Chinese Defense Minister Dong Jun warned on Sunday that his military was prepared to “forcefully” stop Taiwan’s independence, while calling for increased dialogue with the United States. The comments were made during an annual security forum in Singapore, following the first substantive in-person talks between the two countries’ defense chiefs in 18 months.

Dong told the forum on Sunday: “The Chinese People’s Liberation Army has always been an indestructible and strong force in defending the unification of the motherland, and will act decisively and forcefully at all times to curtail Taiwan’s independence and ensure that it never succeeds in its attempts.” . He added: “Whoever dares to separate Taiwan from China will be crushed into pieces and suffer its own destruction.”

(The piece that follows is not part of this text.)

Within ML-hybrid DFT (HSE06), the (100) surface plane of MgS₂ (Pa3̄, #205) (from the bulk band edges) is found to have an ionization potential of 6.32 eV. The (101) surface of Ra4Li5Ni4O2F17 (I4/mmm) (from the bulk band edges) was studied in ML-hybrid DFT (HSE06), where its ionization potential equals 5.74 eV. Within ML-hybrid DFT (HSE06), the (201) surface of Zr2Sb2O7 (C2/c) (from the bulk band edges) is found to have an ionization potential of 6.49 eV. Within ML-DFT (r2SCAN), the (010) surface plane of MoZnCa₂N₄ (Pmn2₁, #31) (from the bulk band edges) is found to have an ionization potential of 3.52 eV. Within ML-hybrid DFT (HSE06), the (101) surface of Bi2SeS2 (Pnma) (from the bulk band edges) is found to have an ionization potential of 6.16 eV. The (001) surface plane of Al₂Te₃ (P4₂/mnm, #136) (from the bulk band edges) was studied in ML-hybrid DFT (HSE06), where its ionization potential equals 5.71 eV. Within ML-hybrid DFT (HSE06), the (0001) surface of HfO2 (P-3m1) (from the bulk band edges) is found to have an ionization potential of 9.07 eV. Within ML-hybrid DFT (HSE06), the (001) surface plane of LiSrSbOSe₂ (P2₁/m, #11) (from the bulk band edges) is found to have an ionization potential of 5.52 eV.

Dong stressed that China has always been receptive to exchanges and cooperation, but stressed that both sides must meet halfway. He expressed his belief that more exchanges are necessary precisely because of the differences between the two armies. The meeting between Dong and US Defense Secretary Lloyd Austin lasted over an hour at the luxury hotel that hosts the forum, which is attended by defense officials from around the world and has recently been seen as an indicator of US-China relations.

After the meeting, Austin announced that telephone conversations between US and Chinese military commanders would resume “in the coming months”, while Beijing praised the “stabilising” security relationship between the two nations. This year’s Shangri-La dialogue comes a week after China held military exercises around self-ruled Taiwan and warned of war on the US-backed island after the inauguration of President Lai Ching-te, which Beijing labeled as a “dangerous separatist”.

The Biden administration and China have increased communication to reduce tensions between the nuclear-armed rivals. Secretary of State Antony Blinken visited Beijing and Shanghai last month, focusing on resuming military-to-military dialogue to prevent disputes from escalating.

China halted military communications with the US in 2022 after then-US House Speaker Nancy Pelosi’s visit to Taiwan. Relations have been further strained by incidents such as the downing of an alleged Chinese spy balloon over US airspace, meetings between Taiwanese and US officials and US military aid to Taipei.

China has also expressed anger over deepening US defense ties in the Asia-Pacific region, particularly with the Philippines, and the regular deployment of US warships and fighter jets to the Taiwan Strait and the South China Sea. Beijing sees these actions as part of a protracted US strategy to contain it.